Exercise details: If a line in the entries below includes "lattice", pick it out and copy it.

Supplied material:
- - - - - - -
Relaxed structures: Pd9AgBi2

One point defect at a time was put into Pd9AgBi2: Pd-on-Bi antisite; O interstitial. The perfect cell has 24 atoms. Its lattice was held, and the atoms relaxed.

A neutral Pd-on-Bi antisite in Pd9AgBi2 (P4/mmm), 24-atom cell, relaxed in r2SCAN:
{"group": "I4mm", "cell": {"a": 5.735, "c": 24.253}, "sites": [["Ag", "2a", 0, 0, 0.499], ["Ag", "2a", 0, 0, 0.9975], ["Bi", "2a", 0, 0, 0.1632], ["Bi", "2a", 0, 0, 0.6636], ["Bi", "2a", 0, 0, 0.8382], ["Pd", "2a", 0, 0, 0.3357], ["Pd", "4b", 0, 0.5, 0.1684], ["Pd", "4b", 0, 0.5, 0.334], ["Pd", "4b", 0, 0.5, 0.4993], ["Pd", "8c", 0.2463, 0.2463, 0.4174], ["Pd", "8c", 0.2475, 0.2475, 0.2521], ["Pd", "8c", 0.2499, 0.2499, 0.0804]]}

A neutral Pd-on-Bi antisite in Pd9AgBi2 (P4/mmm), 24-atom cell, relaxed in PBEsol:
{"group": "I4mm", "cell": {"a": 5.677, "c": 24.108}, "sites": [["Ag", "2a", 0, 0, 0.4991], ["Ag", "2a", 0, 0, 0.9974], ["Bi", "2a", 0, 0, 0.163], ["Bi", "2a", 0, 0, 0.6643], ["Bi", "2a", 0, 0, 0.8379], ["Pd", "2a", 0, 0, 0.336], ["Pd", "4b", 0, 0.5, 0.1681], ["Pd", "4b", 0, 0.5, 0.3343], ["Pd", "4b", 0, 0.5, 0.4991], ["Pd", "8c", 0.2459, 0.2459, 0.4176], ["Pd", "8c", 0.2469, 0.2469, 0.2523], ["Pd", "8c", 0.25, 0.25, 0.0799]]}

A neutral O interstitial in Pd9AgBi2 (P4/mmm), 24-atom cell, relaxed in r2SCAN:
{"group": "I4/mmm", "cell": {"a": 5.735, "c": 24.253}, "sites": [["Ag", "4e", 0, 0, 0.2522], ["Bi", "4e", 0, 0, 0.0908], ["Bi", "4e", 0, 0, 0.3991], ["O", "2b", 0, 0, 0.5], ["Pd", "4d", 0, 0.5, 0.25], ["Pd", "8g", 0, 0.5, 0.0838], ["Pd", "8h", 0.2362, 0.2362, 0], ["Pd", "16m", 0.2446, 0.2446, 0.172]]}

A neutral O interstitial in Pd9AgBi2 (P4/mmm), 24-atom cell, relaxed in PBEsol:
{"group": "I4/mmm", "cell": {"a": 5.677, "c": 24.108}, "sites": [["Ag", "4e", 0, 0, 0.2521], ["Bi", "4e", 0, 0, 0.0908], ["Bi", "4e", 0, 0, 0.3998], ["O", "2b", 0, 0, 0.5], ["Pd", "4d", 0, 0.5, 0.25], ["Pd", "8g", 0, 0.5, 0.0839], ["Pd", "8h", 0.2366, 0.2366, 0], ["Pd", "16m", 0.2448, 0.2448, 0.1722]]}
- - - - - - -
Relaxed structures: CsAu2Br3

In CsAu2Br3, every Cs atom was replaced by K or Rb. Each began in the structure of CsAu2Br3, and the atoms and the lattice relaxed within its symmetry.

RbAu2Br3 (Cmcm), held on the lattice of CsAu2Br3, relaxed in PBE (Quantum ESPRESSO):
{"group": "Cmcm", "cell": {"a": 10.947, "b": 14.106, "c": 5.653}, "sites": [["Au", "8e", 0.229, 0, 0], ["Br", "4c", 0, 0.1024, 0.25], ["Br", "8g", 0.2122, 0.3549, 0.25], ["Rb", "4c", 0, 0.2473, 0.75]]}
- - - - - - -
Output below:
One point defect at a time was put into Pd9AgBi2: Pd-on-Bi antisite; O interstitial. The perfect cell has 24 atoms. Its lattice was held, and the atoms relaxed.
In CsAu2Br3, every Cs atom was replaced by K or Rb. Each began in the structure of CsAu2Br3, and the atoms and the lattice relaxed within its symmetry.
RbAu2Br3 (Cmcm), held on the lattice of CsAu2Br3, relaxed in PBE (Quantum ESPRESSO):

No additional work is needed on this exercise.